Morning Reverie: Appreciating the Small Things
The man beneath the tombstone in this photo is my dad, James Howard. He perished at eighty-nine, after dementia began to ravage his mind, body and soul. His death was sad; yet now, as I look back on his life, I realize something: My father loved each day. In good times, he smiled. And in bad times, he smiled, too. For him, choosing joy was more than half of the battle. Choosing joy vanquishes despair, distress, and hurt. Since my father’s death, I’ve started to adopt that view as well.
Enjoying the little things in life may seem clichéd, or even simple. But becoming an optimist is no easy task. The difficulties begin first thing in the morning. Awaking from a slumber on a cold winter’s day, being jolted into consciousness by the alarm--this is not, for most people, a glorious occasion to trinkt bier und wein. Yet I rejoice: Night has come and gone, and I’m alive and well, eager to see another morn.
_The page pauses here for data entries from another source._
Calculated properties

[vdW-DF3-opt1] L12 TaCo3 (remark: without LO-TO splitting): top zone-centre optical mode = 269 cm⁻¹
[HSE] Ag2CdSiSSe3 (Cm), +2% isotropic strain within the (001) plane (remark: without LO-TO splitting): top zone-centre optical mode = 472 cm⁻¹
[r²SCAN] Cs3Ag2I (P4/mmm) (remark: without LO-TO splitting): top zone-centre optical mode = 71 cm⁻¹
[HSE] Cs3RbAg2P2 (Pm) (remark: without LO-TO splitting): top zone-centre optical mode = 278 cm⁻¹
[PET-MAD-S 1.6 (machine-learned potential)] TiRu2P2 (I4/mmm) (remark: without LO-TO splitting): top zone-centre optical mode = 587 cm⁻¹
[GGA-PBEsol] mercury(II) fluoride (HgF2) (Pnma), uniaxial [100] strain of +3%, laterally clamped (remark: without LO-TO splitting): top zone-centre optical mode = 356 cm⁻¹
[r²SCAN] CsKAu2F8 (Imm2) (remark: without LO-TO splitting): top zone-centre optical mode = 595 cm⁻¹
[GFN1-xTB (tight binding)] WMo3S8 (P-6m2), applied [1-100]–[0001] shear of +3.38% (remark: doubtful: it relaxed to a cell whose proportions differ from the given one's by over 8%; without LO-TO splitting): top zone-centre optical mode = 443 cm⁻¹
[LDA] Zr3S5Se (R3) (remark: without LO-TO splitting): top zone-centre optical mode = 328 cm⁻¹
[rVV10] K4SSe (C2/m) (remark: without LO-TO splitting): top zone-centre optical mode = 198 cm⁻¹
[r2SCAN+D3(BJ)] pseudobrookite-type aluminium titanate (remark: without LO-TO splitting): top zone-centre optical mode = 904 cm⁻¹
[rVV10] PbCl4 (C2/c), at 3 GPa (remark: without LO-TO splitting): top zone-centre optical mode = 319 cm⁻¹
[r²SCAN] Hf2Ti3Mn (R-3m) (remark: without LO-TO splitting): top zone-centre optical mode = 262 cm⁻¹
[BEEF-vdW] PdAlO2 (R-3m) (remark: without LO-TO splitting): top zone-centre optical mode = 721 cm⁻¹
[r²SCAN] Tl3VO4 (Imm2) (remark: without LO-TO splitting): top zone-centre optical mode = 833 cm⁻¹
[GGA-PBEsol] LiTiRuBi (F-43m) (remark: without LO-TO splitting): top zone-centre optical mode = 383 cm⁻¹
[r²SCAN] Ge2BiSbSe5 (Cm), -0.5% uniaxial strain along [100] (remark: without LO-TO splitting): top zone-centre optical mode = 207 cm⁻¹
[PET-OMat-S (machine-learned potential)] MoPt4 (I4/m), -1% isotropic strain within the (001) plane (remark: without LO-TO splitting): top zone-centre optical mode = 171 cm⁻¹
[PET-MAD-S 1.6 (machine-learned potential)] Li3BiS4 (I-42m) (remark: without LO-TO splitting): top zone-centre optical mode = 382 cm⁻¹
[r²SCAN] GaAl3As3Sb (P3m1) (remark: without LO-TO splitting): top zone-centre optical mode = 377 cm⁻¹
[GGA-PBEsol] MgCd3Zn2Se6 (P3m1), +2.4% isotropic strain within the (11-20) plane (remark: without LO-TO splitting): top zone-centre optical mode = 295 cm⁻¹
[GGA-PBEsol] ScGaAlN3 (Imm2), -0.75% uniaxial strain along [010] (remark: without LO-TO splitting): top zone-centre optical mode = 630 cm⁻¹
[GGA-PBEsol] AuAsS (Pnma) (remark: without LO-TO splitting): top zone-centre optical mode = 348 cm⁻¹
[r²SCAN] Ti2Ni2GeSi (R3m), cell parameters taken from Ti2Pt2GeSi (remark: without LO-TO splitting): top zone-centre optical mode = 277 cm⁻¹
[r²SCAN] La3YIn4S12 (Pm) (remark: without LO-TO splitting): top zone-centre optical mode = 326 cm⁻¹
[r²SCAN] Si2CGe (P-4m2), -0.5% strain applied along the [100] axis (remark: without LO-TO splitting): top zone-centre optical mode = 665 cm⁻¹
[HSE] MgSc2In (Pmmm) (remark: without LO-TO splitting): top zone-centre optical mode = 254 cm⁻¹
[PET-OMat-S (machine-learned potential)] Rh2ZnIn (P4/mmm) (remark: without LO-TO splitting): top zone-centre optical mode = 196 cm⁻¹
[PET-OMAD-S (machine-learned potential)] magnesium boron nitride (Mg3BN3) (P4/mmm), +2% strain applied along the [001] axis (remark: without LO-TO splitting): top zone-centre optical mode = 1721 cm⁻¹
[rVV10] Se5S3 (P1), at 4 GPa (remark: without LO-TO splitting): top zone-centre optical mode = 381 cm⁻¹
[LDA] zirconium(IV) chloride (ZrCl4) (I-42m) (remark: without LO-TO splitting): top zone-centre optical mode = 418 cm⁻¹
[SevenNet-l3i5+D3(BJ) (machine-learned potential)] calcium indate (CaIn2O4) (Fd-3m) (remark: without LO-TO splitting): top zone-centre optical mode = 576 cm⁻¹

“Live each day like it’s your last.” Books, bumper stickers, and hashtags repeat that cliché, imploring us all to savor the energy of our fleeting lives with every passing second. Yet not many love to rise and shine, despite the circumstances of life, the way I do. Every morning, my eyes slowly crack open to winter darkness, or summer daylight. And I celebrate, aware that another chance for greatness arrived—whether it’s directed toward myself, or to unsuspecting strangers in the day ahead, as I wave, speak or offer a few kind words.
The best part of the morning is the tingle of the cold floor on the soles of my feet after they leave the warmth of a cozy blanket. Nothing makes me feel more alive than the contrast between warmth and cold. My senses need a millisecond to process the opposing sides of the environmental separation between what was and what is. The bed is calling me like a lover, begging me to return to her for a ten-minute snooze. (Meanwhile, the bathroom prompts me evacuate the water, juice and milk I foolishly ingested before bed.) All the while my heart, mind and soul knows the truth. Life is precious. Days and nights are neither infinite, nor promised. We get only one trip on life’s carousel of madness or euphoria.
Waking up to life as a middle-aged man with a job of manual labor my not seem like the dream—but you would be wrong. Opening my eyes to life on this planet, in this country, is more than enough for me. That simple act allows me to see beauty in the mundane, monotonous things that often go unnoticed in this increasingly chaotic world. It allows me to recognize that happiness shouldn’t be a contest, or weighed against standards imposed by others. Rather, it’s an inward journey, a quest for what we need, want, love, and cherish. Only when we attain an equilibrium between those things does sustaining happiness become less arduous.
And so each morning, as the water I’ve cupped in my hands splatters across my face, I say a prayer for this day, and for any other time I awake from my slumber.